In minor 7th, faith, there are resolution of tensions, Rev. Randall K. Bush says


“For all you math majors, if you play a chord with one, three and five, what comes next in the series?” asked the Rev. Randall K. Bush at the 9:15 a.m. Tuesday, July 5, morning ecumenical worship service in the Amphitheater. “It would be a 7th, which could be a major or minor chord.” 

His sermon title was “Resolutions Today,” and the Scripture text was Mark 10:35-45.

Bush said that every music major scrambles to learn a song for every interval. 

“Today we are looking at the minor 7th interval, and what could be more perfect than Leonard Bernstein’s ‘There’s a Place for Us’?” Bush said.

He played part of the song and then said, “The minor 7th is longing to go somewhere. Resolution is a key component in an interval and in our faith. When we play a note, we hear a vibration of a particular frequency. When two notes interact, some sound like they are meant to be played together, and when others are combined, they create a tension, they must go somewhere. A minor 7th has to go somewhere — down to a major chord or resolved into a minor chord.”

There are moments in life where tension has to be resolved. 

“At the end of a date, there is a move toward a kiss. We can’t hold that pose forever. We either kiss or turn our face away. When offered a new job, we can say yes to that path or no and find another path,” he said.

Jesus saw two brothers, James and John, cleaning their nets, and he gave them an invitation to follow him. The invitation required a response. James and John agreed to follow Jesus. 

“The resolution was positive,” Bush said. “They picked up and followed Jesus for the rest of his life.”

Then James and John decided to turn the tables. They asked to sit on the right and left hand of Jesus when he was glorified, when he came into his kingdom. They wanted to be second in command. The question left an unresolved minor 7th hanging in the air.

“Jesus told them they did not understand what was coming,” Bush said. “Jesus’ kingdom did not have golden thrones or gold cups to drink out of. His was the cup of suffering, and his baptism was not gentle, but immersion to the point of drowning Jesus was not angry with them; he knew their hearts. He told the brothers that it was no small thing that they asked. To be first, Jesus told them, they had to be servants of all.”

“Where are we in the story?” Bush asked the congregation. “Have you ever signed up for more than you imagined for a project at work or a committee, even a church committee? When you marry or adopt a child, you don’t know what all is expected. You think ‘What have I gotten into?’ ”

Most people are up for the challenge and figure out a way to resolve the situation to go forward. Bush used a football metaphor to describe the way forward.

Columnist George Will once said that “Football combines two of the worst things in American life; it is violence punctuated by committee meetings.” 

Bush said that during a football game between the New York Giants and the Chicago Bears, one of the announcers said that Chicago Bears’ running back Walter Payton had just rushed for a career high of nine miles. The other commentator said, “And that is with someone knocking him down every 4.6 yards.”

James and John might have sounded like they were making a power grab for prominence in a future world.

*YOUR TASK*.
According to the sermon report, why did Jesus tell James and John that they did not understand what was coming? Explain in one to three sentences.

*EXERCISE DATA*.
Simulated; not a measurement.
{"material": "Ag(001) on LiGaO₂(010) (β-NaFeO₂ structure)", "family": "metal films on oxides and halides", "design": {"metal": "Ag(001)", "substrate": "LiGaO2(010)"}, "interface": "Ag(001) on LiGaO₂(010) (β-NaFeO₂ structure)", "metal_structure": "fcc", "model": "A clean film on a clean face, at 0 K. It is strained to a common cell with at least six of its atoms to a layer, and never to a smaller one or a multiple of that, even where the two lattices match, so it usually meets the face at many different sites. The work of adhesion is the work to part them, or twice the metal's surface energy if that is less. The contact angle follows from it by the Young–Dupré equation.", "method": "r²SCAN+rVV10 with PAW at 450 eV, in the DFT code. The learned potential PET-MAD searched for the face's reconstruction and the film's placing, and DFT relaxed the lowest that it found, with the ceramic's lower half held and the film's outer layers rigid. There is no dipole correction. Each material's crystal and surface energy, and an insulator's band edges, were calculated once beforehand, and aren't among this design's timed runs.", "check_against_measurements": {"summary": "The work of adhesion was compared with published wetting, mostly read at second hand (Harding 1970, Ogino 1973, Li 1992, Gladkikh 2015, and others). Nearly all is of liquid drops, whose works were divided by 0.78, the median ratio of the liquids' measured tensions to the calculated surface energies. On 46 pairs, changes were 0.73 J/m² off, against 0.84 for predicting none, but changes of substrate alone were no better than predicting none, and Fe, Co and Ni on silica came out about 1 J/m² too low. So the least change is supported only for a change of metal. A single contact angle, fitted to all pairs, does better, at 0.60. Pairs that reacted in the laboratory were left out, though some are allowed here, such as Ti on MgO. The angle was not scored, and the height and the barrier are unchecked. Three pairs that were found later, on Y₂O₃ and BaTiO₃, were missed by 0.4 to 0.6 J/m², and leave those figures nearly as they are. Only 16 of the listed crystals were compared, so the rest are unchecked, as are films of Sb, Bi and compounds.", "properties": {"work of adhesion": {"bar": "missed, with an error in a change of 0.73 J/m² where at most 0.45 was allowed, and 73% of signs right where 80% were needed", "least_change_taken_as_resolved": "0.8 J/m²"}}, "failed": {"a work of adhesion's change between two substrates": "an error in a change of 0.68 J/m², against a bar of 0.45 and 0.60 for predicting no change"}}, "work_of_adhesion_J_per_m2": 0.91, "work_to_part_J_per_m2": 0.91, "work_to_part_before_sides_relax_J_per_m2": 1.36, "work_to_part_by_PET_MAD_J_per_m2": 0.65, "given_back_as_sides_relax_J_per_m2": {"film": 0.09, "ceramic": 0.36}, "contact_angle_degrees": 107, "metal_surface_energy_J_per_m2": 1.29, "ceramic_surface_energy_mean_of_both_faces_J_per_m2": 1.57, "first_layer_above_highest_ceramic_atom_angstrom": 2.03, "first_layer_to_nearest_ceramic_atom": {"Ag–O": {"least_angstrom": 2.26, "mean_angstrom": 2.7, "film_atoms": 10, "film_atoms_near_the_least": 6, "near_means_within_angstrom": 0.35}, "Ag–Ga": {"least_angstrom": 2.59, "mean_angstrom": 3.02, "film_atoms": 10, "film_atoms_near_the_least": 5, "near_means_within_angstrom": 0.35}, "Ag–Li": {"least_angstrom": 2.64, "mean_angstrom": 3.32, "film_atoms": 10, "film_atoms_near_the_least": 4, "near_means_within_angstrom": 0.35}}, "in_the_top_angstrom_of_a_cell_of_the_bare_face": "2 O, 1 Li and 1 Ga", "area_angstrom2": 80.4, "film_principal_strains": [0.0382, -0.0677], "angle_as_laid_between_film_shortest_in_plane_bond_and_face_shortest_repeat_degrees": 0.0, "k_mesh": [5, 2, 1], "electron_barrier_with_HSE06_edges_eV": 1.82, "ceramic_HSE06_gap_on_its_mesh_eV": 5.12, "barrier_range_over_the_middle_atoms_eV": 0.16, "barrier_definition": "The bulk's HSE06 conduction edge, lined up on the electrostatic potential at the slab's middle atoms, less the slab's r²SCAN+rVV10 Fermi level. The range is the span of those atoms' line-ups. That span is between single sites of a thin, relaxed slab, and isn't the mean's error. In 173 test designs the innermost atoms alone moved the mean by at most about 0.25 eV.", "bulk_HSE06_and_r2SCAN_edges_seconds_on_16_CPUs": 58, "crystals": ["LiGaO₂ is indexed in Pna21, with a = 5.373 Å, b = 6.331 Å, c = 4.986 Å, as DFT relaxed it. It started from the Crystallography Open Database's entry 1526802, which PET-MAD relaxed first."], "structure_relaxed_by_PET_MAD": {"cell_angstrom": [[0.0, 5.373, 0.0], [-14.959, 0.0, 0.0], [0.0, 0.0, 31.052]], "elements": ["O", "O", "O", "Ga", "Ga", "Ga", "Li", "Li", "Li", "O", "O", "O", "O", "O", "O", "Li", "Li", "Li", "Ga", "Ga", "Ga", "O", "O", "O", "O", "O", "O", "Ga", "Ga", "Ga", "Li", "Li", "Li", "O", "O", "O", "O", "O", "O", "Li", "Li", "Li", "Ga", "Ga", "Ga", "O", "O", "O", "O", "O", "O", "Ga", "Ga", "Ga", "Li", "Li", "Li", "O", "O", "O", "O", "O", "O", "Li", "Li", "Li", "Ga", "Ga", "Ga", "O", "O", "O", "O", "O", "O", "Ga", "Ga", "Ga", "Li", "Li", "Li", "O", "O", "O", "O", "O", "O", "Li", "Li", "Li", "Ga", "Ga", "Ga", "O", "O", "O", "Ag", "Ag", "Ag", "Ag", "Ag", "Ag", "Ag", "Ag", "Ag", "Ag", "Ag", "Ag", "Ag", "Ag", "Ag", "Ag", "Ag", "Ag", "Ag", "Ag", "Ag", "Ag", "Ag", "Ag", "Ag", "Ag", "Ag", "Ag", "Ag", "Ag", "Ag", "Ag", "Ag", "Ag", "Ag", "Ag", "Ag", "Ag", "Ag", "Ag"], "positions_angstrom": [[-9.324, 4.988, 5.5], [-4.338, 4.988, 5.5], [-14.31, 4.988, 5.5], [-10.028, 3.453, 5.855], [-5.042, 3.453, 5.855], [-0.056, 3.453, 5.855], [-7.501, 4.929, 5.558], [-2.515, 4.929, 5.558], [-12.487, 4.929, 5.558], [-6.789, 3.11, 5.654], [-1.803, 3.11, 5.654], [-11.775, 3.11, 5.654], [-9.296, 2.325, 7.083], [-4.309, 2.325, 7.083], [-14.282, 2.325, 7.083], [-9.912, 0.525, 7.061], [-4.926, 0.525, 7.061], [-14.899, 0.525, 7.061], [-7.447, 2.236, 7.132], [-2.461, 2.236, 7.132], [-12.434, 2.236, 7.132], [-6.891, 0.49, 7.204], [-1.905, 0.49, 7.204], [-11.877, 0.49, 7.204], [-6.894, 3.174, 8.642], [-1.908, 3.174, 8.642], [-11.88, 3.174, 8.642], [-7.452, 4.931, 8.702], [-2.466, 4.931, 8.702], [-12.438, 4.931, 8.702], [-9.921, 3.132, 8.771], [-4.935, 3.132, 8.771], [-14.908, 3.132, 8.771], [-9.304, 5.002, 8.779], [-4.318, 5.002, 8.779], [-14.29, 5.002, 8.779], [-6.808, 0.38, 10.229], [-1.822, 0.38, 10.229], [-11.794, 0.38, 10.229], [-7.429, 2.248, 10.294], [-2.443, 2.248, 10.294], [-12.416, 2.248, 10.294], [-9.943, 0.447, 10.305], [-4.957, 0.447, 10.305], [-14.93, 0.447, 10.305], [-9.393, 2.203, 10.372], [-4.407, 2.203, 10.372], [-14.379, 2.203, 10.372], [-9.397, 4.898, 11.824], [-4.418, 4.897, 11.828], [-14.386, 4.893, 11.821], [-9.934, 3.135, 11.881], [-4.954, 3.132, 11.884], [-14.929, 3.133, 11.877], [-7.429, 4.94, 11.883], [-2.45, 4.93, 11.876], [-12.415, 4.934, 11.873], [-6.806, 3.071, 11.961], [-1.824, 3.065, 11.954], [-11.788, 3.072, 11.952], [-9.3, 2.326, 13.423], [-4.329, 2.318, 13.431], [-14.292, 2.309, 13.408], [-9.918, 0.446, 13.478], [-4.947, 0.438, 13.491], [-14.92, 0.44, 13.469], [-7.45, 2.25, 13.474], [-2.479, 2.231, 13.455], [-12.441, 2.238, 13.452], [-6.918, 0.486, 13.57], [-1.933, 0.473, 13.558], [-11.888, 0.482, 13.547], [-6.885, 3.183, 14.988], [-1.929, 3.158, 14.968], [-11.881, 3.169, 14.965], [-7.455, 4.928, 15.074], [-2.462, 4.91, 15.064], [-12.439, 4.914, 15.038], [-9.93, 3.144, 15.131], [-4.926, 3.14, 15.186], [-14.936, 3.126, 15.101], [-9.305, 4.993, 15.215], [-4.308, 5.004, 15.231], [-14.285, 4.968, 15.171], [-6.78, 0.431, 16.561], [-1.785, 0.384, 16.559], [-11.83, 0.421, 16.554], [-7.51, 2.195, 16.461], [-2.473, 2.172, 16.466], [-12.548, 2.204, 16.432], [-9.987, 0.557, 16.653], [-4.932, 0.531, 16.725], [0.061, 0.503, 16.654], [-9.345, 2.236, 16.732], [-4.339, 2.243, 16.895], [-14.381, 2.232, 16.703], [-25.031, 5.17, 19.134], [-22.152, 5.329, 18.9], [-19.119, 5.151, 19.095], [-16.178, 5.299, 18.98], [-28.144, 5.279, 18.822], [-23.888, 7.95, 18.954], [-20.839, 8.091, 18.951], [-17.989, 7.884, 19.081], [-14.86, 8.132, 18.86], [-26.869, 8.002, 19.14], [-26.526, 6.2, 21.252], [-23.451, 6.313, 21.256], [-20.548, 6.281, 21.211], [-17.471, 6.227, 21.295], [-14.534, 6.349, 21.147], [-25.498, 3.516, 21.337], [-22.497, 3.617, 21.164], [-19.575, 3.565, 21.351], [-16.474, 3.532, 21.183], [-13.56, 3.667, 21.236], [-24.471, 4.912, 23.514], [-21.479, 4.912, 23.514], [-18.487, 4.912, 23.514], [-15.495, 4.912, 23.514], [-27.462, 4.912, 23.514], [-24.471, 7.598, 23.514], [-21.479, 7.598, 23.514], [-18.487, 7.598, 23.514], [-15.495, 7.598, 23.514], [-27.462, 7.598, 23.514], [-25.967, 6.255, 25.552], [-22.975, 6.255, 25.552], [-19.983, 6.255, 25.552], [-16.991, 6.255, 25.552], [-14.0, 6.255, 25.552], [-25.967, 3.568, 25.552], [-22.975, 3.568, 25.552], [-19.983, 3.568, 25.552], [-16.991, 3.568, 25.552], [-14.0, 3.568, 25.552]]}, "structure_relaxed_by_DFT": {"cell_angstrom": [[0.0, 5.373, 0.0], [-14.959, 0.0, 0.0], [0.0, 0.0, 31.052]], "elements": ["O", "O", "O", "Ga", "Ga", "Ga", "Li", "Li", "Li", "O", "O", "O", "O", "O", "O", "Li", "Li", "Li", "Ga", "Ga", "Ga", "O", "O", "O", "O", "O", "O", "Ga", "Ga", "Ga", "Li", "Li", "Li", "O", "O", "O", "O", "O", "O", "Li", "Li", "Li", "Ga", "Ga", "Ga", "O", "O", "O", "O", "O", "O", "Ga", "Ga", "Ga", "Li", "Li", "Li", "O", "O", "O", "O", "O", "O", "Li", "Li", "Li", "Ga", "Ga", "Ga", "O", "O", "O", "O", "O", "O", "Ga", "Ga", "Ga", "Li", "Li", "Li", "O", "O", "O", "O", "O", "O", "Li", "Li", "Li", "Ga", "Ga", "Ga", "O", "O", "O", "Ag", "Ag", "Ag", "Ag", "Ag", "Ag", "Ag", "Ag", "Ag", "Ag", "Ag", "Ag", "Ag", "Ag", "Ag", "Ag", "Ag", "Ag", "Ag", "Ag", "Ag", "Ag", "Ag", "Ag", "Ag", "Ag", "Ag", "Ag", "Ag", "Ag", "Ag", "Ag", "Ag", "Ag", "Ag", "Ag", "Ag", "Ag", "Ag", "Ag"], "positions_angstrom": [[-9.324, 4.988, 5.5], [-4.338, 4.988, 5.5], [-14.31, 4.988, 5.5], [-10.028, 3.453, 5.855], [-5.042, 3.453, 5.855], [-0.056, 3.453, 5.855], [-7.501, 4.929, 5.558], [-2.515, 4.929, 5.558], [-12.487, 4.929, 5.558], [-6.789, 3.11, 5.654], [-1.803, 3.11, 5.654], [-11.775, 3.11, 5.654], [-9.296, 2.325, 7.083], [-4.309, 2.325, 7.083], [-14.282, 2.325, 7.083], [-9.912, 0.525, 7.061], [-4.926, 0.525, 7.061], [-14.899, 0.525, 7.061], [-7.447, 2.236, 7.132], [-2.461, 2.236, 7.132], [-12.434, 2.236, 7.132], [-6.891, 0.49, 7.204], [-1.905, 0.49, 7.204], [-11.877, 0.49, 7.204], [-6.894, 3.174, 8.642], [-1.908, 3.174, 8.642], [-11.88, 3.174, 8.642], [-7.452, 4.931, 8.702], [-2.466, 4.931, 8.702], [-12.438, 4.931, 8.702], [-9.921, 3.132, 8.771], [-4.935, 3.132, 8.771], [-14.908, 3.132, 8.771], [-9.304, 5.002, 8.779], [-4.318, 5.002, 8.779], [-14.29, 5.002, 8.779], [-6.808, 0.38, 10.229], [-1.822, 0.38, 10.229], [-11.794, 0.38, 10.229], [-7.429, 2.248, 10.294], [-2.443, 2.248, 10.294], [-12.416, 2.248, 10.294], [-9.943, 0.447, 10.305], [-4.957, 0.447, 10.305], [-14.93, 0.447, 10.305], [-9.393, 2.203, 10.372], [-4.407, 2.203, 10.372], [-14.379, 2.203, 10.372], [-9.393, 4.887, 11.809], [-4.415, 4.887, 11.814], [-14.379, 4.883, 11.806], [-9.939, 3.131, 11.878], [-4.96, 3.128, 11.884], [-14.936, 3.131, 11.873], [-7.43, 4.925, 11.875], [-2.455, 4.919, 11.866], [-12.415, 4.916, 11.863], [-6.809, 3.059, 11.942], [-1.828, 3.06, 11.933], [-11.791, 3.059, 11.927], [-9.297, 2.295, 13.392], [-4.326, 2.296, 13.409], [-14.291, 2.28, 13.377], [-9.909, 0.424, 13.473], [-4.947, 0.419, 13.494], [-14.925, 0.42, 13.451], [-7.448, 2.222, 13.453], [-2.478, 2.21, 13.431], [-12.443, 2.206, 13.42], [-6.915, 0.462, 13.53], [-1.931, 0.455, 13.509], [-11.878, 0.457, 13.513], [-6.875, 3.155, 14.952], [-1.912, 3.146, 14.926], [-11.863, 3.141, 14.909], [-7.444, 4.899, 15.04], [-2.463, 4.894, 15.022], [-12.437, 4.877, 14.996], [-9.926, 3.102, 15.088], [-4.926, 3.092, 15.174], [-14.92, 3.094, 15.067], [-9.294, 4.938, 15.162], [-4.304, 4.964, 15.185], [-14.28, 4.929, 15.106], [-6.752, 0.421, 16.495], [-1.776, 0.402, 16.48], [-11.815, 0.355, 16.519], [-7.527, 2.158, 16.405], [-2.489, 2.16, 16.402], [-12.472, 2.157, 16.373], [-9.959, 0.457, 16.641], [-4.895, 0.427, 16.738], [0.072, 0.462, 16.596], [-9.362, 2.162, 16.628], [-4.353, 2.18, 16.852], [-14.311, 2.178, 16.618], [-24.723, 4.878, 19.039], [-21.864, 5.367, 18.836], [-18.773, 4.871, 18.938], [-15.85, 5.398, 18.985], [-27.939, 5.218, 18.646], [-24.095, 7.601, 18.883], [-20.933, 8.116, 18.76], [-18.125, 7.568, 18.955], [-15.018, 8.178, 18.674], [-27.123, 7.936, 19.068], [-26.114, 6.279, 21.047], [-23.103, 6.321, 21.129], [-20.163, 6.347, 20.97], [-17.156, 6.318, 21.177], [-14.11, 6.542, 20.97], [-25.824, 3.598, 21.197], [-22.758, 3.619, 20.929], [-19.859, 3.65, 21.166], [-16.819, 3.614, 20.953], [-13.88, 3.859, 21.023], [-24.469, 4.989, 23.191], [-21.477, 4.989, 23.191], [-18.486, 4.989, 23.191], [-15.494, 4.989, 23.191], [-27.461, 4.989, 23.191], [-24.469, 7.676, 23.191], [-21.477, 7.676, 23.191], [-18.486, 7.676, 23.191], [-15.494, 7.676, 23.191], [-27.461, 7.676, 23.191], [-25.965, 6.332, 25.229], [-22.973, 6.332, 25.229], [-19.981, 6.332, 25.229], [-16.99, 6.332, 25.229], [-13.998, 6.332, 25.229], [-25.965, 3.646, 25.229], [-22.973, 3.646, 25.229], [-19.981, 3.646, 25.229], [-16.99, 3.646, 25.229], [-13.998, 3.646, 25.229]]}, "run_times": ["search of a film's placings with PET-MAD (136 atoms): 116 s on 16 vCPUs (AMD EPYC).", "r²SCAN+rVV10 relaxation of a slab, 5 runs (40 to 136 atoms): 43 to 833 s each on 16 vCPUs (AMD EPYC, Intel Xeon).", "r²SCAN+rVV10 levels of a slab (136 atoms): 116 s on 16 vCPUs (Intel Xeon)."]}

*RESULT OF THE TASK*.
Jesus' kingdom did not have golden thrones or gold cups to drink out of. His was the cup of suffering, and his baptism was not gentle. To be first, the brothers had to be servants of all.